Piquant Item. The Newsday team —sometimes called "Greene's Berets" —has up to now confined itself to local targets on Long Island, but last week it considerably enlarged its scope by taking on, though in a polite and peripheral way, the most distinguished target in the country: the President of the U.S. The team's disclosures about an unusually profitable sale of some Nixon-held stocks is but a small part of an encyclopedic—indeed, numbing —70,000-word, six-part report that deals exhaustively with the Florida real estate business. The principal characters in the series: Florida's former Democratic Senator George Smathers and his old Miami high school buddy, Charles G. ("Bebe") Rebozo, who is also Richard Nixon's best friend. Neither Rebozo nor Smathers is exactly virgin territory for prying reporters, but Newsday nonetheless managed to turn up some hitherto unknown details about them as well as a piquant item about the President.

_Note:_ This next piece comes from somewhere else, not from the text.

Predictions of a model fitted to DFT for known or invented materials (not calculations).

When Ir4Si5 (001) with an YZn (110) overlayer is calculated with ML-r2SCAN+rVV10 (remark: this method failed a lab check), the interfacial work of separation is 3.25 J/m². When Mo (100) with a Cu2GeTe3 (121) overlayer, fit 3 is calculated with ML-r2SCAN+rVV10 (remark: this method failed a lab check), the interfacial work of separation is 2.97 J/m². When P63/mmc Hf(10-10) on Fd-3m La2Hf2O7(110) is calculated with ML-r2SCAN+rVV10 (remark: this method failed a lab check), the interfacial work of separation is 1.55 J/m². We ran ML-r2SCAN+rVV10 on Cu2SiS3 (010) with a MgO (100) overlayer (remark: this method failed a lab check) and found that its interfacial work of separation is 0.49 J/m². When Pnma Ni3B(001) on I41md TaP(001) is calculated with ML-r2SCAN+rVV10 (remark: this method failed a lab check), the interfacial work of separation is 5.35 J/m². We ran ML-r2SCAN+rVV10 on F-43m CdTe(110) on Cmce P(010) (remark: this method failed a lab check) and found that its interfacial work of separation is 0.23 J/m². We ran ML-r2SCAN+rVV10 on BaSe (100) with a BaF2 (111) overlayer, fit 2 (remark: this method failed a lab check) and found that its interfacial work of separation is 0.44 J/m². We ran ML-r2SCAN+rVV10 on hexagonal CdS (0001)A with a CoSi2 (111) overlayer (remark: this method failed a lab check) and found that its interfacial work of separation is 1.15 J/m². We ran ML-r2SCAN+rVV10 on Cu (111) with an AgAlS2 (101) overlayer, fit 2 (remark: this method failed a lab check) and found that its interfacial work of separation is 1.52 J/m². We ran ML-r2SCAN+rVV10 on Cmcm BaPd(010) on P21/c SrBiO3(10-1) (remark: this method failed a lab check) and found that its interfacial work of separation is 1.94 J/m². We ran ML-r2SCAN+rVV10 on MnF2 (100) with a BaSnO3 (110) overlayer (remark: this method failed a lab check) and found that its interfacial work of separation is 1.81 J/m². We ran ML-r2SCAN+rVV10 on CaMg2Bi2 (0001) with a PtSn2 (111) overlayer (remark: this method failed a lab check) and found that its interfacial work of separation is 0.85 J/m². When SrTiO3 (100) with a PdSi (101) overlayer is calculated with ML-r2SCAN+rVV10 (remark: this method failed a lab check), the interfacial work of separation is 1.32 J/m². We ran ML-r2SCAN+rVV10 on Ge (100) with a PtO2 (110) overlayer (remark: this method failed a lab check) and found that its interfacial work of separation is 2.85 J/m². When orthorhombic BaTiO3 (010) with a Cu (110) overlayer is calculated with ML-r2SCAN+rVV10 (remark: this method failed a lab check), the interfacial work of separation is 1.16 J/m². We ran ML-r2SCAN+rVV10 on AuBr (001) with a CsICl2 (01-12) overlayer (remark: this method failed a lab check) and found that its interfacial work of separation is 0.17 J/m². When Ba2NF (0001) with a Ti2AlN (0001) overlayer is calculated with ML-r2SCAN+rVV10 (remark: this method failed a lab check), the interfacial work of separation is 1.44 J/m². We ran ML-r2SCAN+rVV10 on Pnma SnS(100) on I4mm BaSrTi2O6(110) [perovskite (100)] (remark: this method failed a lab check) and found that its interfacial work of separation is 0.65 J/m². We ran ML-r2SCAN+rVV10 on MoSe2 (0001) with a TiSi2 (010) [Fddd] overlayer (remark: this method failed a lab check) and found that its interfacial work of separation is 0.53 J/m². We ran ML-r2SCAN+rVV10 on Fe (110) with a hexagonal C (0001) overlayer (remark: this method failed a lab check) and found that its interfacial work of separation is 0.87 J/m². When P-6m2 TaN(10-10) on Fm-3m Co2MnSn(100) is calculated with ML-r2SCAN+rVV10 (remark: this method failed a lab check), the interfacial work of separation is 4.10 J/m². When RuAl (111) with a ZrSi2 (001) overlayer is calculated with ML-r2SCAN+rVV10 (remark: this method failed a lab check), the interfacial work of separation is 4.93 J/m². We ran ML-r2SCAN+rVV10 on Al2TiO5 (010) with a Ti (0001) overlayer (remark: this method failed a lab check) and found that its interfacial work of separation is 2.78 J/m². When GeO2 (10-11) [P3221] with a HfS3 (001) overlayer, fit 3 is calculated with ML-r2SCAN+rVV10 (remark: this method failed a lab check), the interfacial work of separation is 0.33 J/m².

Examples:

> It had been previously reported that, when he became President, Richard Nixon sold his 185,891 shares in Fisher's Island Inc., a Florida land firm dominated by Rebozo, for $2 per share —twice what he had paid for it. What was not previously known, said Newsday, was that "other stockholders still were buying the shares at $1 each." It added that Nixon is the only "stockholder who is known to have realized a sizable profit," and quoted one of the other owners as saying, "He was President, and we thought we ought to give him a fair price."